WENR, July/August 2016: Middle East
UAE: Quality of Higher Education Sector in Doubt
A new paper calls the quality of the UAE’s higher education system “debatable” in terms of research capability, the quality of instruction, and student recruitment. UAE has only three public universities; the first is only 40 years old. An additional 75 are private higher education institutions are “mostly profit-driven” say critics. Transnational partnerships contribute to a problematic glut of supply for a relatively small population. Dubai alone is home to some 30 branch campuses from countries including Australia, the UK, and India. Researchers also say a grade- rather than skills-focused culture hurts the sector.
Turkey: Post-Coup Purge Targets 1,500 University Deans
Following Turkey’s recent attempted coup, the Turkish government demanded the resignation of 1,500 university deans. Countermeasures implemented in an attempt to identify opponents and quash dissent have reportedly affected more than 50,000 people, including 15,000 education workers and 21,000 teachers.
Iraq: Displaced Students Seek to Continue Studies
Ongoing conflict in Iraq has created complications for many Iraqi students, causing some schools to close and many students to abandon their studies. According to Iraqi government estimates, around 1.2 million students have been displaced in the face of ISIS’s control of a large portion of the country. Some universities have sought to accommodate affected students. These efforts create new, albeit lesser, complications, as students try to adjust to instruction in unfamiliar languages and education systems.

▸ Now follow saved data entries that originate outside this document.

Computed values

Compound & Space group & System & Method & Strain-induced change in total energy [meV per atom] & Average in-plane normal stress (+ tensile, − compressive) [GPa] \\
\hline
tetragonal ordered Mg$_{0.25}$Cd$_{0.25}$Zn$_{0.5}$S & P$\bar{4}$2m, No. 111 & +1% (001) biaxial strain & DFT-PBEsol & 0.891 & 0.663 \\
cubic GaCa$_{3}$O & Pm$\bar{3}$m, No. 221 & +1.6% biaxial (001) strain at constant perpendicular cell length & MACE-MPA-0 (machine-learned potential) & 4.048 & 1.764 \\
Sr2TeI2 & P-3m1 & +2% biaxial strain in the (0001) plane, other dimensions held & r2SCAN+D3(BJ) & 4.706 & 0.857 \\
triclinic BiLi$_{2}$RbBr$_{3}$Cl$_{3}$ & P1, No. 1 & -0.5% (100) biaxial strain & DFT (LDA) & 0.123 & -0.141 \\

UAE: Ministry of Education Cracks Down on Universities
Three UAE universities were placed on a year-long probation by UAE’s Ministry of Education when they failed to meet licensing and accreditation standards. The three institutions were Al Hosn University in Abu Dhabi, the University of Jazeera, and the University of Modern Sciences in Dubai. The universities cannot admit new students during the probationary period; students already at the universities will not be affected.

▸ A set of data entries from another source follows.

YRu2Si2 in Fmmm; MACE-MPA-0 (machine-learned potential); atomic volume: 17.0 Å^3/atom
tetragonal hafnium ruthenium boride HfRu2B2 in I4/mmm, No. 139, under 12 GPa; r²SCAN-L; atomic volume: 11.6 Å^3/atom
monoclinic intermetallic Ca3Mg3Ag5Au in Cm, No. 8; DFT-HSE06; atomic volume: 23.4 Å^3/atom
Y3CuO6 in P2/m; DFT-PBEsol; atomic volume: 12.4 Å^3/atom
trigonal barium yttrium palladium phosphide BaYPd2P2 in P-3m1, No. 164; revTPSS; atomic volume: 21.1 Å^3/atom
hexagonal intermetallic TaAl3 in P6_3/mmc, No. 194; PET-OMat-S (machine-learned potential); atomic volume: 16.1 Å^3/atom [lab value: TaAl3 (I4/mmm): volume = 15.75 Å³/atom (293 K, diffraction)]
tetragonal hafnium palladium nickel germanide HfPdNi2Ge2 in P4mm, No. 99, (001) biaxial strain, ε = +3%; PET-OMat-S (machine-learned potential); atomic volume: 15.3 Å^3/atom
Cu2Ga2STe3 in C2; PET-MAD-S 1.6 (machine-learned potential); atomic volume: 24.9 Å^3/atom
monoclinic intermetallic WMo5 in C2/m, No. 12; EAM (force field); atomic volume: 15.7 Å^3/atom
tetragonal Rb2AsF5 in I4mm, No. 107; DFT-HSE06; atomic volume: 20.3 Å^3/atom
orthorhombic InCd2KSe2S2 in Fmm2, No. 42; rMS-RPBEl (remark: doubtful: it relaxed to a cell whose proportions differ from the given one's by over 8%); atomic volume: 30.7 Å^3/atom
BaPb3O4 in I4mm, +0.75% uniaxial strain along [100]; SevenNet-0 (machine-learned potential); atomic volume: 21.4 Å^3/atom
tetragonal copper zinc tin sulfide Cu2ZnSnS4 in I-4, No. 82, (001) biaxial strain, ε = +1.2%; r²SCAN+SOC; atomic volume: 20.0 Å^3/atom [lab value: unstrained Cu2ZnSnS4 (I-4): volume = 20.02 Å³/atom (293 K, diffraction)]
tetragonal lanthanum titanium zinc germanide LaTiZnGe2 in I-4m2, No. 119; DFT (LDA); atomic volume: 19.2 Å^3/atom
NbCrMo in Imma; SevenNet-0 (machine-learned potential); atomic volume: 15.5 Å^3/atom
tetragonal vanadium selenide V2Se in P4/nmm, No. 129; rVV10; atomic volume: 16.4 Å^3/atom
monoclinic indium telluride In2Te5 in C2/m, No. 12, under uniaxial strain of +0.75% in the [010] direction; DFT (LDA); atomic volume: 31.7 Å^3/atom [lab value: unstrained In2Te5 (C2/c): volume = 35.19 Å³/atom (diffraction)]
cubic copper germanide Cu3Ge in Pm-3m, No. 221; DFT-PBEsol; atomic volume: 12.2 Å^3/atom
monoclinic AgCu2SbTe4 in C2/m, No. 12; DFT-PBEsol; atomic volume: 24.5 Å^3/atom
monoclinic intermetallic BaCaSr2Au8 in C2/m, No. 12; PET-OMat-S (machine-learned potential); atomic volume: 26.4 Å^3/atom
tetragonal Co4CuFeSc2C2 in I4/mmm, No. 139, under 2 GPa; SevenNet-l3i5 (machine-learned potential); atomic volume: 11.2 Å^3/atom
cubic indium aluminum arsenide InAl3As4 in P-43m, No. 215, under uniaxial strain of -0.8% in the [001] direction; PET-MAD-S 1.6 (machine-learned potential); atomic volume: 24.1 Å^3/atom
orthorhombic La2S2Se in Immm, No. 71; DFT-r2SCAN; atomic volume: 33.3 Å^3/atom
orthorhombic scandium aluminum carbide Sc3AlC in Cmmm, No. 65; DFT-PBEsol; atomic volume: 17.9 Å^3/atom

Algeria and Egypt: Leaked Test Materials Lead to Arrests
Authorities in Egypt and Algeria may send those responsible for recent leaks of standardized test materials to prison. More than a dozen Egyptians implicated in cheating scandals have been arrested. Some 560,000 students were affected by a recent incident. Digital media has made cheating simpler: Members of several Facebook groups have disseminated the questions free of charge in what they claim is a stand against the current university placement system. Algerian officials have seen a similar increase in fraud, and plan to station thousands of extra guards and implement advanced phone jamming devices to crack down on the cheating.